NAME

SDL::Time - An SDL Perl extension for managing timers

CATEGORY

Core

SYNOPSIS

use threads;
use threads::shared;

use SDL ':all';
use SDL::Time;

package foo;

SDL::init(SDL_INIT_TIMER);

my $tick :shared = 0;
sub ticker { $tick++; warn $tick; return 100; }

package main;

my $id = SDL::Time::add_timer(100, 'foo::ticker');

sleep(2);

SDL::Time::remove_timer($id);

METHODS

add_timer(interval, callback)

This runs in a separate thread and a cloned Perl thread.

The callback function, specified with a string of the function's name, will be called after the milliseconds of interval have elapsed.

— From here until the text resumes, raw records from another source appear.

Simulation summary

Cr1 Ni5 (space group Amm2, no. 38) by MEAM (force field) => G_Hill 80.18 GPa, aggregate Young's modulus Y (VRH) 210.1 GPa, Poisson's ratio (Hill) 0.310, vL (polycrystal) 5.809 km s⁻¹, S-wave velocity of the polycrystalline material 3.049 km s⁻¹, θD from the mean sound velocity 455.3 K
Ca3 Mg1 S4 (space group Cmmm, no. 65) by r2SCAN => G_Hill 43.72 GPa, aggregate Young's modulus Y (VRH) 107.2 GPa, Poisson's ratio (Hill) 0.226, vL (polycrystal) 6.895 km s⁻¹, S-wave velocity of the polycrystalline material 4.103 km s⁻¹, θD from the mean sound velocity 484.1 K
Ir2 Rh1 Te6 (space group C2/m, no. 12) by PET-MAD-S 1.6 (machine-learned potential) => G_Hill 39.67 GPa, aggregate Young's modulus Y (VRH) 102.0 GPa, Poisson's ratio (Hill) 0.285
Ge1 Ta1 V1 (space group Pnma, no. 62) by PET-OMAD-S (machine-learned potential) => G_Hill 95.14 GPa, aggregate Young's modulus Y (VRH) 244.9 GPa, Poisson's ratio (Hill) 0.287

{"formula": "Na5HF4", "sg": "R-3m", "xc": "r2SCAN shifted to the HSE06 gap", "onset of direct absorption at 1 per μm [eV]": 6.56, "calculated onset above band gap [eV]": 1.72, "onset of direct absorption at 10 per μm [eV]": 6.56, "direct absorption at 589 nm [per μm]": 0.00, "efficiency of an ideal solar cell 0.5 μm thick by direct absorption [%]": 0.0}
{"formula": "KTmMgBr6", "sg": "P-31c", "xc": "r2SCAN+rVV10 shifted to the HSE06 gap", "remark": "4f levels left out", "onset of direct absorption at 1 per μm [eV]": 5.82, "calculated onset above band gap [eV]": 0.09, "onset of direct absorption at 10 per μm [eV]": 5.93, "direct absorption at 589 nm [per μm]": 0.00, "efficiency of an ideal solar cell 0.5 μm thick by direct absorption [%]": 0.0}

DFT results

Within DFT (r2SCAN), tetragonal CoGe2MnSc [I-4m2] is found to have a magnetisation of 0.60 T and a spin polarisation at Fermi level of 36 %.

Simulation summary

Formula & Symmetry & Functional & Volume per atom [A^3/atom] & experiment \\
\hline
orthorhombic FeK$_4$MgSe$_4$ & I222 & r²SCAN & 30.1 & - \\
monoclinic Al$_4$Co$_2$Ga & C2/m & r²SCAN & 13.9 & - \\
Gd2CI & P63/mmc & r²SCAN & 23.6 & - \\
SrMnO3 & Pm-3m & r2SCAN+U+rVV10 & 10.9 & SrMnO3 (P63/mmc): volume = 11.64 Å³/atom (diffraction) \\
tetragonal Ag$_3$Ba$_2$NaS$_4$ & P$\bar{4}$m2 & r²SCAN & 23.1 & - \\
triclinic As$_3$H$_5$O$_{10}$ & P1 & r²SCAN & 11.6 & As3H5O10 (P-1): volume = 10.29 Å³/atom (diffraction) \\
rhombohedral N$_2$NaU & R$\bar{3}$m & r²SCAN & 15.1 & - \\
rhombohedral F$_3$SrTl & R3c & r2SCAN+rVV10 & 19.4 & - \\
hexagonal AsNiSc & P$\bar{6}$2m & GGA-PBE & 15.4 & - \\
trigonal ClGeN & P3m1 & rev-vdW-DF2 & 16.6 & - \\
orthorhombic Fe$_2$O$_5$Sr$_2$ & Fmmm & r2SCAN+U & 13.7 & Fe2O5Sr2 (Ima2): volume = 13.57 Å³/atom (diffraction) \\
monoclinic CrMoO$_6$Y$_2$ & P2$_1$/c & r²SCAN & 11.6 & - \\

When a $\mathrm{Mg_{Al}}$-$\mathrm{C_{Al}}$ pair in α-Al$_2$O$_3$ (charge 0, C1 symmetry) is calculated with r2SCAN meta-GGA, the mean distance from C to 3 O neighbours (for the defect's C) is 1.296 Å and the net spin moment is 0 μB.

First-principles data

At the r2SCAN level, an O atom (bonded to 2 Ga at 1.79 to 1.80 Å) in low-density a-InGaZnO<sub>4</sub> model with ρ = 5.53 g·cm⁻³ (defect-free, quenched sample 3) (remark: such values missed their lab check; a learned potential made the glass) shows a ¹⁷O quadrupolar coupling constant C_Q of -6.27 MHz and a η<sub>Q</sub> of 0.42.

Calculated properties

Calculations on a regular Si-O bond near the interface of SiO2 on the polar faces of GaN (1.3 Å into the amorphous SiO2 from interface 1, the Ga face, (0001), of GaN against SiO2, total charge 0, reaction: Si-O + HF → Si-F + H-O) with r²SCAN (remark: one path at one site in one model; only H's modes are counted, with one too many at the saddle; not checked against measurements) yield a ZPE(TS) − ZPE(initial state), H isotope of -0.045 eV, a ZPE correction to the forward barrier (D) of -0.032 eV, a ZPE(transition state) − ZPE(final state) for hydrogen of -0.078 eV, a ΔZPE of the reverse barrier with deuterium of -0.055 eV, a zero-point energy correction to the reaction energy, with hydrogen of 0.033 eV and a reaction-energy shift from zero-point motion for ²H of 0.023 eV.
With PBE0-D3(BJ)//ωB97X-D3(BJ), we obtain for the gas-phase dissociative ionization e⁻ + TiCl3(OiPr) → TiCl3⁺ + OiPr + 2 e⁻ (remark: not checked against measurements) a thermochemical threshold at 0 K of 13.00 eV.
With r²SCAN, we obtain for migration of the Si interstitial in titanium (Ti) [P63/mmc] (remark: not checked against measurements) a transition-state solution energy of Si, highest saddle, vs. elemental bulk Si of 1.08 eV.
With RPBE//rev-vdW-DF2, we obtain for the reaction Rh(CH3C(O)CHC(CH2)O)(C2H4)2* → Rh(C2H4)2* + CH3C(O)CHC(CH2)O* on Rh(111) a forward activation barrier from the adsorbed reactant of 0.31 eV.
With transition-state theory on r2SCAN+rVV10 (no better than guessing on published processes), we obtain for the initial uptake of tetrakis(dimethylamido)hafnium after the inhibitor butylphosphonic acid (100 Pa; a layer with a one-molecule gap in each cell wherever it stays) on Cu2O(100) at a bridging OH coverage of 5.6 nm⁻² (a proxy for the native oxide on Cu) versus amorphous HfO2 at a surface OH coverage of 6.7 nm⁻² (precursor pressure at the surface 10 Pa) (remark: this method missed its lab check on sticking probabilities; first steps on ideal surfaces, not a film's selectivity; one patch of a glass that a learned potential made; this approach missed its lab check on selectivity; uptake on HfO2 may be too high; uptake on oxidised Cu is rough) a log10 of the uptake rate ratio, surface-oxidized Cu versus HfO2, 150 °C of -31.1 and a log10 of the uptake rate ratio, surface-oxidized Cu versus HfO2, 250 °C of -26.1.
Calculations on an O atom (neighbours Zn at 1.93 Å (which has 4 O), Zn at 2.03 Å (4 O), Zn at 2.05 Å (4 O), In at 2.22 Å (6 O)) in In-Zn-O in the amorphous phase (In:Zn at. ratio 2:1) (quenched, defect-free, sample ID 1) with r2SCAN ΔSCF (remark: not checked against measurements; a learned potential made the glass) yield an O 1s binding energy relative to the average for oxygen in the defect-free film of 0.03 eV.
With ωB97M-V//ωB97X-D3(BJ), we obtain for gaseous SnI (name: tin monoiodide) a cation relaxation energy (E_relaxed − E_neutral geometry) of -0.03 eV and an anion relaxation energy (E_relaxed − E_neutral geometry) of -0.18 eV.
Calculations on a polar tetragonal (P4mm) PbTiO3(001) slab between the (001) faces of two short-circuited platinum electrodes (17 cation planes thick, ending in PbO, fcc Pt strained to fit the film, single domain, with Ba in place of all the outermost cations at its top interface) with TASK on r2SCAN+rVV10 geometries (remark: not checked against measurements; carriers spilled into the film in r2SCAN+rVV10, so barriers and fields reflect a pinned band edge, not the interface; an interface reacted; such voltages were far off in lab checks, mostly with the wrong sign) yield a built-in potential at zero displacement field (top minus bottom electron barrier) of -0.45 V.
Calculations on a shorted metal-ferroelectric-metal structure of Pca2_1 Hf0.5Zr0.5O2(001) with Mo(110) as top and bottom electrodes (8 cation planes thick, ordered alloy, bcc Mo strained to fit the film, abrupt single-domain model, polarization counted from cubic fluorite, with 1/2 O removed for each outermost cation at its top interface, polarized toward the top interface) with r2SCAN+rVV10 (remark: not checked against measurements; includes any change in the interface's reconstruction) yield an uncorrected oxygen removal energy at the stoichiometric interface with respect to O2 at 0 K of 4.81 eV per O removed.
With PBE0-D3(BJ)//ωB97X-D3(BJ), we obtain for the post-reaction complex for the gas-phase silyl transfer Co(CH2CHCH2)(CO)3 + SiH4 → Co(SiH3)(CO)3 + CH3CHCH2 (calculated as a singlet) (remark: not checked against measurements) a relative enthalpy at 298 K (vs. separated reactants) of -74.0 kJ mol⁻¹.
With r2SCAN + Landauer transport, we obtain for interstitial O at the (9 -5 -4 -3)/(-3 8 -5 -7) asymmetric grain boundary (77°) of hcp Ru (MLIP stability rank 3/116 (rank 1 most stable), solute coverage 1.09 atoms/nm²) (remark: this method missed its lab check on pure metals' clean boundaries) an additional specific resistance due to the solute of 0.056 fΩ m², a resistance-area product of 0.760 fΩ m², an electron reflection coefficient R (mean), (9 -5 -4 -3) side incidence of 53.0 %, an electron reflection coefficient R (mean), (-3 8 -5 -7) side incidence of 56.5 % and an areal Landauer conductance of 0.7206 ×10¹⁵ S/m².
With r2SCAN+rVV10, we obtain for Pb adatom on a free-standing 1H-MoS2 monolayer with a V_S2 column vacancy (top and bottom S of the same column missing) (at the top of the penetration barrier) a perpendicular distance from the mid-plane of the sheet of 0.75 Å, a q_Bader(Pb) of 0.11 e, a m_Hirshfeld(Pb) of 0.00 μ_B, a total spin moment M_tot of 0 μ_B, a d_min(Pb–Mo) of 2.59 Å and an energy penalty for distorting the sheet of 4.92 eV.
Calculations on the reaction [C4H10O3P]H* + Hf(NMe2)4 → [C4H10O3P]Hf(NMe2)3* + HNMe2 (Hf(NMe2)4 = tetrakis(dimethylamido)hafnium) at a full inhibitor layer of butylphosphonic acid (bound by BuPO3H2 → PC4H10O3* + ½ H2; 5.4 per nm²), less one molecule per cell, on bare W(110) (1.48 nm² cell) with r2SCAN+rVV10 (remark: the reference layer relaxed to a lower form) yield a Bader charge of the reacting O atom at the transition state of -1.55 e, a Bader charge of the reacting H atom at the transition state of 0.47 e, a Bader charge of the reacting Hf atom at the transition state of 2.41 e and a Bader charge of the reacting N atom at the transition state of -1.20 e.
Calculations on monoclinic (P21/c) HfO2 with Mg on 3.12% of the cation sites and compensating vacancies on 1.56% of the O sites (clamped to the polar phase's (001) plane at +1% biaxial strain, in its own lowest orientation, one quasi-random Hf31MgO63 cell) with r2SCAN+rVV10 (remark: not checked against measurements) yield a shortest pseudocubic lattice parameter of 5.065 Å, an intermediate pseudocubic lattice parameter of 5.212 Å and a length of the longest pseudocubic cell edge of 5.275 Å.
With TASK on r2SCAN geometries, we obtain for heavily boron-doped 3C-SiC (F-43m, doping concentration 3.0×10²¹ cm⁻³, 6.25% C-site substitution) (neutral dopants on a regular lattice, r2SCAN cell of the dopant-free crystal, SOC off) (remark: not checked against measurements) an E_VBM − EF of the pure host at equal hole concentration with a homogeneous compensating background charge of 0.273 eV.
Calculations on the second intermediate in the aqueous cleavage of the Si-O bond of Si(CH3)(OH)2-OSiH3 (a cluster model of a low-k organosilicate) by HF with acetic acid (3 further explicit waters, etchant at 1 mol/L, its parts already together, associative path; at this point: adduct) with B3LYP-D4/C-PCM yield a Si–O distance to the leaving group of 1.656 Å, a length of the new Si-F bond of 1.693 Å and an angle θ between the newly formed bond and the bond to the leaving group (LG) of 95 °.
With r2SCAN+rVV10, we obtain for substitutional Y on the Hf site with a paired O vacancy at the 180° domain boundary on the (100) plane in polar Pca2₁ HfO2 (same sign of tetragonal distortion in both domains, no polar-layer offset, defect of charge +1 at fractional coordinates (0, 0, 0) and (0.25, -0.25, 0.25) of the paraelectric parent, 3-coordinated oxygen site, wall area 51 Å² per defect) (remark: not checked against measurements; the defect changes its form as the wall passes; uncorrected for its images' field, which can attract the wall) an absolute difference in defect energy between the two domains of 0.146 eV.
Calculations on atomic N adsorbed on bare α-quartz SiO2(0001), closed by siloxane bridges (0.70 adsorbates per nm²) with RPBE-D3//r2SCAN+rVV10 (remark: not checked against measurements; at best metastable, as a reacted form is lower in r2SCAN+rVV10) yield an adsorbate binding energy Eb (more negative = stronger binding) of -0.08 eV and an adsorption energy using one-half the total energy of free N2 as the zero of 4.98 eV.
Calculations on the gas-phase reaction Zn(NEt2)2 + HF → ZnF(NEt2) + HNEt2 with CCSD(T)//PBE0-D3(BJ) (remark: not checked against measurements) yield a molar enthalpy of reaction, Δ_rH_m, at 298 K of -35.5 kJ mol⁻¹.
With vdW-DF2, we obtain for bis(1-dimethylamino-2-methyl-2-propoxo)tin adsorbed on bare Cu(111) (coverage 0.67 per nm², intact) (remark: the same calculation in r2SCAN+rVV10 missed its lab check; partly dissociated, with a bond stretched by over 18%) an adsorbate binding energy Eb (more negative = stronger binding) of -0.96 eV.
Calculations on an ordered monolayer of the phosphonic acid C10H6F17O3P (R-PO(OH)2 → RPO3H* + H*, R = 1H,1H,2H,2H-perfluorodecyl, H* on a surface anion) on bare monoclinic HfO2(001) (3.79 molecules per nm², 1 per cell) with rev-vdW-DF2 (remark: this kind of calculation missed its lab check; includes a rearrangement of the surface) yield an adlayer thickness from the outermost atom of the uncoated surface to that of the adsorbates, disregarding hydrogen of 14.7 Å.
With ωB97M-V/SMD//B3LYP-D4, we obtain for the aqueous Si(OH)2F-H + F⁻ reaction (Si–H scission) (3 additional explicit H₂O, etchant at 1 mol L⁻¹, alternative pathway (associative) rather than the lowest found) (remark: this method missed its lab check) a largest free energy barrier at 25 °C measured from the reactants or any preceding minimum of 91.0 kJ mol⁻¹.
Calculations on Zn replacing Mo in molybdenum disilicide (MoSi2) [I4/mmm] with r2SCAN + defect scattering theory (remark: not checked against measurements; only the initial slope, as a whole at.% may add far less; may not be converged with the cell's size) yield an average residual resistivity per at.% over crystal directions, dilute limit of 150 μΩ cm per at.%, a Δρ0,a/c in the dilute limit of 210 μΩ cm per at.% and a residual resistivity increase per at.% of defects along [001], dilute limit of 29.1 μΩ cm per at.%.
With PBE0-D3(BJ)//ωB97X-D3(BJ), we obtain for the gas-phase dissociative ionization e⁻ + AlH2(NH2) → AlH(NH2) + H⁺ + 2 e⁻ (remark: not checked against measurements) a thermochemical threshold at 0 K of 17.07 eV.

The actual delay may be longer than specified depending on the underlying OS. The callback function is passed the current timer interval as well as the interval parameter and should return the next timer interval. If the return value from the callback is 0, the timer is cancelled; otherwise, the timer will continue to run.

The timer callback function may run in a different thread to your main program, so it shouldn't call any functions from within itself. You may call SDL::push_event, however.

SDL::Time::add_timer returns the identifier value of the generated timer or undef on error.

Note: You must initialize (SDL::init) the timer subsystem to use this function.

remove_timer(id)

The other way to cancel a timer is to use SDL::Time::remove_timer on the id of a timer. This id is the return value of the SDL::Time::remove_timer function.

SDL::Time::remove_timer returns 0 on success or -1 on error.